## What is required
According to the web page about memory problems caused by a large batch, how much RAM did the customer's SQL Server 2008 R2 have?

## Reading passage
---+---
Slow performance and out of memory issues caused by large batch

Recently, I worked with a customer who reported out of memory errors from his SQL Server 2008 R2 with 32GB of RAM.   One of the errors is 701 error (Error: 701, Severity: 17, State: 123. There is insufficient system memory in resource pool 'default' to run this query.)

After taking a memory dump, we discovered that the particular query that consumed large amount of memory was a query like below. I rewrote is so that it doesn’t reference customer’s table names.

declare  @tempIDs TABLE (id int primary key);
insert into @tempIDs values (0);
insert into @tempIDs values (1);
insert into @tempIDs values (2);
insert into @tempIDs values (3);
insert into @tempIDs values (4);
insert into @tempIDs values (5);
insert into @tempIDs values (6);
....
.... 1.5 million inserts like this
select * from sys.objects   where object_id in (select id from             @tempIDs )

 

From application side, the following C# code will generate the query above

static void InsertMethod()
{
StringBuilder builder = new StringBuilder();
builder.Append("declare @tempIDs TABLE (id int primary key);");

for (int i = 0; i< 1000000;i++)
---+---
## Data for analysis
Calculated properties

1. orthorhombic Nd3Si2O8Cl (Pnma, orthorhombic): r2SCAN meta-GGA (remark: 4f levels left out) distance to the convex hull 0.0 meV atom⁻¹, density 5.27 g/cm3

Q: What does r2SCAN give for orthorhombic Ca3Ag2Sn3 (Cmcm)?
A: The K_0 is 51 GPa.

Task: estimate the r2SCAN result for Sc5SbTe4 (R-3m).
Answer: K_0 68 GPa

Task: estimate the r2SCAN result for orthorhombic MnOs (Pmma).
Answer: K_0 209 GPa

Q: What does r²SCAN+rVV10 give for rhombohedral SrCu3Se3 (R-3)?
A: The K_0 is 56 GPa.

Task: estimate the r²SCAN+rVV10 result for wolframite-type ScTaO4.
Answer: K_0 191 GPa

Task: estimate the r2SCAN result for tetragonal Ag2GaBS4 (I-4).
Answer: K_0 81 GPa

Q: What does r2SCAN give for Sr3CaO4 (Cmmm)?
A: The K_0 is 98 GPa.

Q: What does r2SCAN give for tetragonal Pd7AuAs2 (I4/mmm)?
A: The K_0 is 158 GPa.

Q: What does r2SCAN give for orthorhombic ThFe2SiC (Cmcm)?
A: The K_0 is 144 GPa.

Q: What does r²SCAN+rVV10 give for orthorhombic K2SiAs2 (Ibam)?
A: The K_0 is 26 GPa.

Task: estimate the r2SCAN result for PbSc2S4 (Pnma).
Answer: K_0 74 GPa

Task: estimate the r2SCAN result for MoCr7 (R-3m).
Answer: K_0 118 GPa

Q: What does r²SCAN+rVV10 give for hexagonal Ca(SH)I (P6_3mc)?
A: The K_0 is 19 GPa.

Task: estimate the r2SCAN result for SrPdAs (P63/mmc).
Answer: K_0 71 GPa

Task: estimate the r²SCAN+rVV10 result for rhombohedral K4BeP2 (R-3m).
Answer: K_0 20 GPa

Task: estimate the r2SCAN result for A15 Mo3Pt (Pm-3n).
Answer: K_0 282 GPa

Task: estimate the r²SCAN+rVV10 result for hexagonal MnAl3 (P6_3/mmc).
Answer: K_0 96 GPa

Q: What does r2SCAN give for orthorhombic RbSeO2F (Pnma)?
A: The K_0 is 16 GPa.

Q: What does r2SCAN give for triclinic Zr3V4Fe2 (P-1)?
A: The K_0 is 120 GPa.

Task: estimate the r2SCAN result for ErCu2Ga2 (I4/mmm).
Answer: K_0 106 GPa

Task: estimate the r2SCAN result for monoclinic Sc3PdGa3 (C2/m).
Answer: K_0 94 GPa

Q: What does r2SCAN give for La3Rh2Ge3 (Cmcm)?
A: The K_0 is 78 GPa.

Q: What does r2SCAN give for trigonal MgMn2As2 (P-3m1)?
A: The K_0 is 63 GPa.

Q: What does r2SCAN give for Hg2CdS3 (Cc)?
A: The K_0 is 59 GPa.

Q: What does r²SCAN+rVV10 give for zinc-blende BeS (F-43m)?
A: The K_0 is 99 GPa.
In the lab, it shows a bulk modulus of 105 GPa.

Q: What does r2SCAN give for α-B2O3?
A: The K_0 is 51 GPa.
As measured, B2O3 (amorphous) has a bulk modulus of 12.83 GPa (adiabatic, from measured elastic constants, Brillouin scattering).

Q: What does r²SCAN+rVV10 give for zinc-blende ZnS?
A: The K_0 is 81 GPa.
Experimentally, it has a bulk modulus of 78 GPa (cubic, polycrystal, 293 K).

Task: estimate the r2SCAN result for orthorhombic Sr3Bi2O (Cmcm).
Answer: K_0 37 GPa

Q: What does r²SCAN+rVV10 give for cubic K2TeCl6 (Fm-3m)?
A: The K_0 is 19 GPa.

Q: What does r2SCAN give for cristobalite-type BAsO4 (I-4)?
A: The K_0 is 58 GPa.
When it is measured, the bulk modulus is 49 GPa (powder, high-pressure X-ray diffraction).

Q: What does r2SCAN give for Y2ZrN3 (Immm)?
A: The K_0 is 199 GPa.

Task: estimate the r²SCAN+rVV10 result for tetragonal AgCuHgSiS4 (I-4).
Answer: K_0 76 GPa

Simulation summary

Cu2SiS2Te (#44), pressure: 16 GPa | GGA-PBEsol (remark: doubtful) | static dielectric constant κ: 12.5
BeZn3Te3S (#8) | GGA-PBEsol | static dielectric constant κ: 10.7
Rb2CdGeSe4 (#121) | GGA-PBEsol | static dielectric constant κ: 9.0
barium hexafluorotitanate (BaTiF6) (#166), +2.4% axial strain along [11-20] at fixed cross-section | r²SCAN | static dielectric constant κ: 11.5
---+---
## Result
32GB